• _What is expected_:
Please answer these questions from the Bills v. State opinion below.
1. On what date was the case decided?
2. Which county's circuit court did the appeal come from?
3. Which statute section is cited as defining the crime of which Bills was convicted?

(Beginning of Text)

Bills v. State

Decision Date01 May 1918
Docket NumberNo. 23345.,23345.
Citation119 N.E. 465,187 Ind. 721
PartiesBILLS v. STATE.
CourtIndiana Supreme Court

OPINION TEXT STARTS HERE

Appeal from Circuit Court, Johnson County; Wm. E. Deupree, Judge.

Floyd J. Bills was convicted of seduction, and he appeals. Affirmed.

Walter J. Nieble, of Edinburg, and Wm. Featherngill and Ivory J. Drybread, both of Franklin, for appellant. Ele Stansbury, of Indianapolis, Elmer E. Hastings, of Washington, Ind., and Dale F. Stansbury, of Indianapolis, for the State.

LAIRY, J.

Appellant was convicted of the crime of seduction as defined by section 2354, Burns 1914. By that section of the statute the crime of seduction is defined as follows:

“Any male person who, under promise of marriage, shall have illicit carnal intercourse with any female of good repute for chastity, under the age of twenty-one years, shall be deemed guilty of seduction.”

[1] Appellant assigns as error: (1) That the facts stated in the affidavit do not constitute a public offense; and (2) that the trial court erred in overruling his motion for a new trial. Appellant did not question the sufficiency of the affidavit by a motion to quash for any defect which was pointed out. Under previous decisions of this court he thereby waived the right to question its sufficiency by an assignment of error in this court. Robinson v. State (1912) 177 Ind. 263, 266, 97 N. E. 929;Hay v. State (1912) 178 Ind. 478, 98 N. E. 712, Ann. Cas. 1915C, 135.

(End of Text)
(Beginning of Information supplied)

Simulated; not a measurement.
{"formula": "Y2Ni4AlSi3", "space_group": "P-4m2", "property": "relaxed structure and formation energy", "method": {"name": "r²SCAN", "program": "dft", "known_error": "On alloys and other crystals with few anions or none in our tests, it missed measured formation enthalpies by 0.05 eV per atom and volumes by 1.5% on average. Its competing phases and elements may have used any of our builds. Put on one zero, their energies agreed within 0.13 meV per atom in nine of ten, but about one magnetic run in fifty ended in another state."}, "notes": ["A learned potential took the relaxation's first steps, and DFT finished it. No distortion of lower symmetry was looked for, except any that an order of spins or orbitals brings, so the crystal may be unstable against one.", "The hull is built from a list of measured and predicted phases of these elements, in the same method. Most of those were relaxed by a learned potential and then loosely by DFT, which in a few left the potential's cell as it was.", "In our tests the cohesive energies of 22 transition metals missed by 0.4 eV per atom on average, and a compound carries its elements' errors in proportion.", "The states at the Fermi level are averaged over about 0.1 eV.", "A label such as Ni1 counts that element's sites, in the structure's order.", "The formation energy is relative to hcp Y (ferromagnetic in r²SCAN, unlike the real metal; the moments lower that metal by about 40 meV per Y atom), ferromagnetic fcc Ni, fcc Al and diamond Si.", "Our list of phases has no other structure of this formula, so none was compared."], "values": {"formation_energy_eV_per_atom": -0.834, "energy_above_hull_meV_per_atom": 0, "cohesive_energy_eV_per_atom": 5.28, "band_gap_eV": 0.0, "states_at_fermi_level_per_eV_per_atom": 0.54, "unenhanced_sommerfeld_coefficient_mJ_per_K2_per_mol_of_atoms": 1.28, "density_g_per_cm3": 5.81, "volume_Å3_per_atom": 14.97, "magnetic_order": "none", "dimensions_of_bonding": 3, "is_polar": false, "nearest_neighbours_Å": {"Ni–Si": 2.29, "Ni–Al": 2.37, "Y–Ni": 3.01}, "neighbours": {"Y": "8 Ni (4 at 3.01 and 4 at 3.09 Å), 6 Si (4 at 3.02 and 2 at 3.14 Å) and 2 Al at 3.14 Å [1 more Si at 3.60 Å]", "Ni1 and Ni2": "4 Si at 2.32 Å, 4 Ni at 2.79 Å and 4 Y at 3.09 Å", "Ni3": "3 Si (1 at 2.29 and 2 at 2.37 Å), 2 Al at 2.37 Å and 4 Y at 3.01 Å", "Al": "4 Ni at 2.37 Å, 4 Si at 2.79 Å and 4 Y at 3.14 Å [distorted cuboctahedron]", "Si1": "4 Ni at 2.37 Å, 4 Al at 2.79 Å and 4 Y at 3.14 Å [distorted cuboctahedron]", "Si2": "5 Ni (1 at 2.29 and 4 at 2.32 Å) and 4 Y at 3.02 Å [1 more Y at 3.60 Å]"}, "shortest_distances_of_other_pairs_Å": {"Si–Si": 3.7, "Y–Y": 3.94, "Al–Al": 3.94}, "lowest_mixture_of_other_formulas": [{"formula": "Y3Ni4Si4", "space_group": "Immm", "share_of_atoms": 0.55, "formation_energy_eV_per_atom": -0.854, "structure_is_by_analogy": true}, {"formula": "YNi2Si2", "space_group": "I4/mmm", "share_of_atoms": 0.25, "formation_energy_eV_per_atom": -0.873, "structure_is_from": "the Materials Project"}, {"formula": "NiAl", "space_group": "Pm-3m", "share_of_atoms": 0.2, "formation_energy_eV_per_atom": -0.676, "structure_is_from": "the Materials Project"}], "energy_above_that_mixture_meV_per_atom": -10}, "structure": {"cell": {"a": 3.941, "c": 9.642}, "sites": [["Y", "2g", 0, 0.5, 0.2465], ["Ni", "1a", 0, 0, 0], ["Ni", "1b", 0.5, 0.5, 0], ["Ni", "2g", 0, 0.5, 0.6361], ["Al", "1c", 0.5, 0.5, 0.5], ["Si", "1d", 0, 0, 0.5], ["Si", "2g", 0, 0.5, 0.8736]], "relaxed_in": "r²SCAN", "before_relaxation": {"source": "a calculated one from the Alexandria database", "space_group": "P-4m2", "cell": {"a": 3.976, "c": 9.659}, "sites": [["Y", "2g", 0, 0.5, 0.2463], ["Ni", "1a", 0, 0, 0], ["Ni", "1b", 0.5, 0.5, 0], ["Ni", "2g", 0, 0.5, 0.6363], ["Al", "1c", 0.5, 0.5, 0.5], ["Si", "1d", 0, 0, 0.5], ["Si", "2g", 0, 0.5, 0.8743]]}}, "notes_on_the_results": {"notes": ["The relaxed crystal is itself among the listed phases, one from Alexandria.", "No lower state came from starting with parallel or opposed spins."]}, "run_times": {"relaxation_and_ground_state": ["The learned potential PET-OMat, first guess at the structure, which DFT may not use (10 atoms): 7 s on 4 vCPUs (Intel Xeon).", "r²SCAN single point, 7 runs (10 atoms): from 12 s (256 k-points, light settings) to 23 s (256 k-points, spin-polarised, light settings) on 4 vCPUs (AMD EPYC), summing to 2.3 min.", "r²SCAN single point, 3 runs (20 atoms, 128 k-points, spin-polarised, light settings): 20 to 27 s each on 16 vCPUs (AMD EPYC), summing to 68 s.", "r²SCAN relaxation (10 atoms, 256 k-points, 4 steps): 22 s on 4 vCPUs (AMD EPYC).", "r²SCAN single point with band energies (10 atoms, 294 k-points, bands at 156 k-points): 11 s on 16 vCPUs (AMD EPYC).", "Together these used 32 vCPU-minutes."]}}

(End of Information supplied)

• _Solution to this problem_:
1. May 1, 1918.
2. Johnson County.
3. Section 2354, Burns 1914.